* [Text block]:
========================================================================

A common sentiment among practitioners is that they spend 80–90% of time debugging and tuning the models and only 10–20% of time deriving math equations and implementing things. This is confirmed by Andrej Kaparthy, as seen in this tweet.

1 - Why Is Deep Learning Troubleshooting Hard?

Suppose you are trying to reproduce a research paper result for your work, but your results are worse. You might wonder why your model’s performance is significantly worse than the paper that you’re trying to reproduce?

Many different things can cause this:

It can be implementation bugs. Most bugs in deep learning are actually invisible.
Hyper-parameter choices can also cause your performance to degrade. Deep learning models are very sensitive to hyper-parameters. Even very subtle choices of learning rate and weight initialization can make a big difference.
Performance can also be worse just because of data/model fit. For example, you pre-train your model on ImageNet data and fit it on self-driving car images, which are harder to learn.
Finally, poor model performance could be caused not by your model but your dataset construction. Typical issues here include not having enough examples, dealing with noisy labels and imbalanced classes, splitting train and test set with different distributions.

2 - Strategy to Debug Neural Networks

The key idea of deep learning troubleshooting is: Since it is hard to disambiguate errors, it’s best to start simple and gradually ramp up complexity.

This lecture provides a decision tree for debugging deep learning models and improving performance. This guide assumes that you already have an initial test dataset, a single metric to improve, and target performance based on human-level performance, published results, previous baselines, etc.

3 - Start Simple

The first step is the troubleshooting workflow is starting simple.

Choose A Simple Architecture

There are a few things to consider when you want to start simple. The first is how to choose a simple architecture. These are architectures that are easy to implement and are likely to get you part of the way towards solving your problem without introducing as many bugs.

========================================================================

* [Assigned task A]: List the three things that, according to the deep learning troubleshooting text, the guide assumes you already have.
* [Assigned task B]: What share of their time do practitioners, by the common sentiment reported in the deep learning troubleshooting text, spend debugging and tuning the models?
* [Assigned task C]: Check each statement against the deep learning troubleshooting text; reply yes if it agrees or no if it does not, and quote the deciding words exactly. (i) Most bugs in deep learning are easy to see. (ii) Subtle choices of learning rate can make a big difference. (iii) It is best to begin with full complexity and then reduce it.

========================================================================

[LDA] Zn₂Te₃O₈ (C2/c, monoclinic): lattice constant a = 12.392 Å, unit-cell edge length b = 5.115 Å, c-axis lattice parameter = 11.504 Å, beta = 99.39 deg; vs experiment: a = 12.673 Å (powder X-ray diffraction, on the paper's own axes)
[HSE06+D3] Co₂FeGa (Fm3̄m, cubic): lattice constant a = 5.661 Å; vs experiment: a = 5.737 Å (L2_1)
[BLYP] C15 YRh₂: lattice constant a = 7.660 Å; vs experiment: a = 7.459 Å (C15 Cu2Mg type)
[PBE] hexagonal Sc3In (P63/mmc): lattice constant a = 6.421 Å, c-axis lattice parameter = 5.218 Å; vs experiment: a = 6.42, c = 5.18 Å (X-ray diffraction)
[HSEsol] CsGdCdSe₃ (Cmcm, orthorhombic): lattice constant a = 4.268 Å, unit-cell edge length b = 15.836 Å, c-axis lattice parameter = 11.113 Å; vs experiment: a = 4.278, b = 15.832, c = 11.155 Å (153 K, diffraction, on the paper's own axes)
[AM05] WCl₄ (tungsten tetrachloride) (C2/m, monoclinic): lattice constant a = 17.699 Å, unit-cell edge length b = 6.436 Å, c-axis lattice parameter = 11.463 Å, beta = 130.45 deg; vs experiment: a = 11.782, b = 6.475, c = 8.062 Å (single crystal, single-crystal X-ray diffraction, on the paper's own axes)
[PBE+D3] CaZn₂P₂ (P3̄m1, trigonal): lattice constant a = 3.984 Å, c-axis lattice parameter = 6.711 Å; vs experiment: a = 4.038, c = 6.836 Å (diffraction)
[rVV10] spinel ZnGa2O4 (Fd-3m): lattice constant a = 8.489 Å; vs experiment: a = 8.33 Å (spinel, X-ray diffraction)
[optB86b-vdW] Ir₂S₃ (iridium(III) sulfide) (Pbcn, orthorhombic): lattice constant a = 8.498 Å, unit-cell edge length b = 6.040 Å, c-axis lattice parameter = 6.173 Å
[r2SCAN+rVV10] Ag₂In₂GeSe₆ (Cc, monoclinic): lattice constant a = 12.758 Å, unit-cell edge length b = 7.512 Å, c-axis lattice parameter = 12.707 Å, beta = 109.69 deg; vs experiment: a = 12.692, b = 7.492, c = 12.644 Å (on the paper's own axes)
[BLYP] CaV₂O₆ (calcium metavanadate) (C2/m, monoclinic) (remark: it relaxed far from the starting structure): lattice constant a = 11.006 Å, unit-cell edge length b = 3.676 Å, c-axis lattice parameter = 7.286 Å, beta = 99.80 deg; vs experiment: a = 10.049, b = 3.671, c = 7.033 Å (powder XRD, on the paper's own axes)
[PBE] LaAu (Pnma, orthorhombic): lattice constant a = 7.640 Å, unit-cell edge length b = 4.907 Å, c-axis lattice parameter = 5.957 Å; vs experiment: a = 7.605 Å (single crystal, 295 K, single-crystal X-ray diffraction, on the paper's own axes)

========================================================================

* [Your response A]:
- an initial test dataset
- a single metric to improve
- target performance based on human-level performance, published results, previous baselines, etc.

* [Your response B]: 80–90%

* [Your response C]:
(i) No: "Most bugs in deep learning are actually invisible."
(ii) Yes: "Even very subtle choices of learning rate and weight initialization can make a big difference."
(iii) No: "it’s best to start simple and gradually ramp up complexity"